- **Directions for this task**
If a line in the records below contains the word "orthorhombic", return that line.
(Supplied material Opens)
Computed values

Within r²SCAN, monoclinic Ba3Ag4Al7 (space group #12) is found to have a rigidity modulus of 22.6 GPa, a Young's modulus (Y) of 56.9 GPa, a Poisson's ratio (μ) of 0.26, a density of 4.96 g/cm^3, a bulk modulus B of 36.6 GPa and an elastic anisotropy (universal index) of 1.4.

monoclinic Sc2PtSi2 (space group #12) was studied in r²SCAN, where its rigidity modulus equals 62.4 GPa, its Young's modulus (Y) equals 161 GPa, its Poisson's ratio (μ) equals 0.29, its density equals 6.54 g/cm^3, its bulk modulus B equals 128 GPa and its elastic anisotropy (universal index) equals 0.30.

Within r²SCAN, CrCoAs2 (space group Pmn21) is found to have a rigidity modulus of 62.5 GPa, a Young's modulus (Y) of 154 GPa, a Poisson's ratio (μ) of 0.23, a density of 7.16 g/cm^3, a bulk modulus B of 93.6 GPa and an elastic anisotropy (universal index) of 0.81.

Within r²SCAN, monoclinic Y3Ge2Si2 (space group #12) is found to have a rigidity modulus of 50.4 GPa, a Young's modulus (Y) of 127 GPa, a Poisson's ratio (μ) of 0.25, a density of 5.23 g/cm^3, a bulk modulus B of 83.1 GPa and an elastic anisotropy (universal index) of 0.90.

trigonal Ca3Ga3Ge3O14 (space group #150) was studied in r²SCAN, where its rigidity modulus equals 37.3 GPa, its Young's modulus (Y) equals 101 GPa, its Poisson's ratio (μ) equals 0.35, its density equals 4.49 g/cm^3, its bulk modulus B equals 111 GPa and its elastic anisotropy (universal index) equals 0.43.

rhodochrosite (manganese carbonate) was studied in r²SCAN+U, where its rigidity modulus equals 47.2 GPa, its Young's modulus (Y) equals 124 GPa, its Poisson's ratio (μ) equals 0.31, its density equals 3.69 g/cm^3, its bulk modulus B equals 105 GPa and its elastic anisotropy (universal index) equals 0.89. Experimentally, it has a density of 3.7 g/cm³ (rhombohedral, single crystal) and a bulk modulus of 107 GPa (calcite structure, powder, 300 K, high-pressure energy-dispersive XRD).

CuV2S4 (space group F-43m) was studied in r²SCAN, where its rigidity modulus equals 42.1 GPa, its Young's modulus (Y) equals 111 GPa, its Poisson's ratio (μ) equals 0.32, its density equals 4.09 g/cm^3, its bulk modulus B equals 102 GPa and its elastic anisotropy (universal index) equals 0.24. In experiments on CuV2S4 (spinel, Fd-3m), the density is 4.12 g/cm³ (X-ray density).

La5Sn3Cl (space group P63/mcm) was studied in r²SCAN, where its rigidity modulus equals 33.1 GPa, its Young's modulus (Y) equals 82.9 GPa, its Poisson's ratio (μ) equals 0.25, its density equals 6.40 g/cm^3, its bulk modulus B equals 54.0 GPa and its elastic anisotropy (universal index) equals 0.19.

Within r²SCAN, tetragonal VSi2 (vanadium disilicide) (space group #139) is found to have a rigidity modulus of 137 GPa, a Young's modulus (Y) of 331 GPa, a Poisson's ratio (μ) of 0.20, a density of 4.72 g/cm^3, a bulk modulus B of 186 GPa and an elastic anisotropy (universal index) of 2.9. In experiments on VSi2 (P6222), the shear modulus is 147.9 GPa (single crystal, Hill average of measured single-crystal elastic constants), the Young's modulus is 331 GPa, the Poisson's ratio is 0.158 (single crystal, Hill average of measured single-crystal elastic constants) and the bulk modulus is 167.2 GPa (single crystal, Hill average of measured single-crystal elastic constants). In experiments on VSi2 (hexagonal, P6222), the density is 4.5 g/cm³.

Within r²SCAN, YPd7Ge2 (space group I4/mmm) is found to have a rigidity modulus of 47.0 GPa, a Young's modulus (Y) of 127 GPa, a Poisson's ratio (μ) of 0.36, a density of 9.73 g/cm^3, a bulk modulus B of 147 GPa and an elastic anisotropy (universal index) of 0.40.

VMo2Ir3 (space group Pmmm) was studied in r²SCAN, where its rigidity modulus equals 167 GPa, its Young's modulus (Y) equals 427 GPa, its Poisson's ratio (μ) equals 0.28, its density equals 15.7 g/cm^3, its bulk modulus B equals 321 GPa and its elastic anisotropy (universal index) equals 0.81.

Within r²SCAN, orthorhombic La4Rh3Ge (space group #25) is found to have a rigidity modulus of 14.1 GPa, a Young's modulus (Y) of 39.7 GPa, a Poisson's ratio (μ) of 0.41, a density of 7.93 g/cm^3, a bulk modulus B of 73.4 GPa and an elastic anisotropy (universal index) of 3.8.

Pd9Sn2Te (space group P4/mmm) was studied in r²SCAN, where its rigidity modulus equals 44.6 GPa, its Young's modulus (Y) equals 122 GPa, its Poisson's ratio (μ) equals 0.37, its density equals 11.2 g/cm^3, its bulk modulus B equals 156 GPa and its elastic anisotropy (universal index) equals 0.14.

Within r²SCAN, trigonal BaPt(AsO4)2 (space group #147) is found to have a rigidity modulus of 36.0 GPa, a Young's modulus (Y) of 89.4 GPa, a Poisson's ratio (μ) of 0.24, a density of 6.02 g/cm^3, a bulk modulus B of 56.2 GPa and an elastic anisotropy (universal index) of 0.54.

monoclinic PdSeO3 (palladium selenite) (space group #12) was studied in r²SCAN+rVV10, where its rigidity modulus equals 18.6 GPa, its Young's modulus (Y) equals 47.7 GPa, its Poisson's ratio (μ) equals 0.29, its density equals 5.34 g/cm^3, its bulk modulus B equals 31.6 GPa and its elastic anisotropy (universal index) equals 4.6.

orthorhombic ScRuIrGa (space group #47) was studied in r²SCAN, where its rigidity modulus equals 86.6 GPa, its Young's modulus (Y) equals 227 GPa, its Poisson's ratio (μ) equals 0.31, its density equals 11.4 g/cm^3, its bulk modulus B equals 198 GPa and its elastic anisotropy (universal index) equals 0.14.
(Supplied material Closes)
- **Exercise result**
Within r²SCAN, orthorhombic La4Rh3Ge (space group #25) is found to have a rigidity modulus of 14.1 GPa, a Young's modulus (Y) of 39.7 GPa, a Poisson's ratio (μ) of 0.41, a density of 7.93 g/cm^3, a bulk modulus B of 73.4 GPa and an elastic anisotropy (universal index) of 3.8.
orthorhombic ScRuIrGa (space group #47) was studied in r²SCAN, where its rigidity modulus equals 86.6 GPa, its Young's modulus (Y) equals 227 GPa, its Poisson's ratio (μ) equals 0.31, its density equals 11.4 g/cm^3, its bulk modulus B equals 198 GPa and its elastic anisotropy (universal index) equals 0.14.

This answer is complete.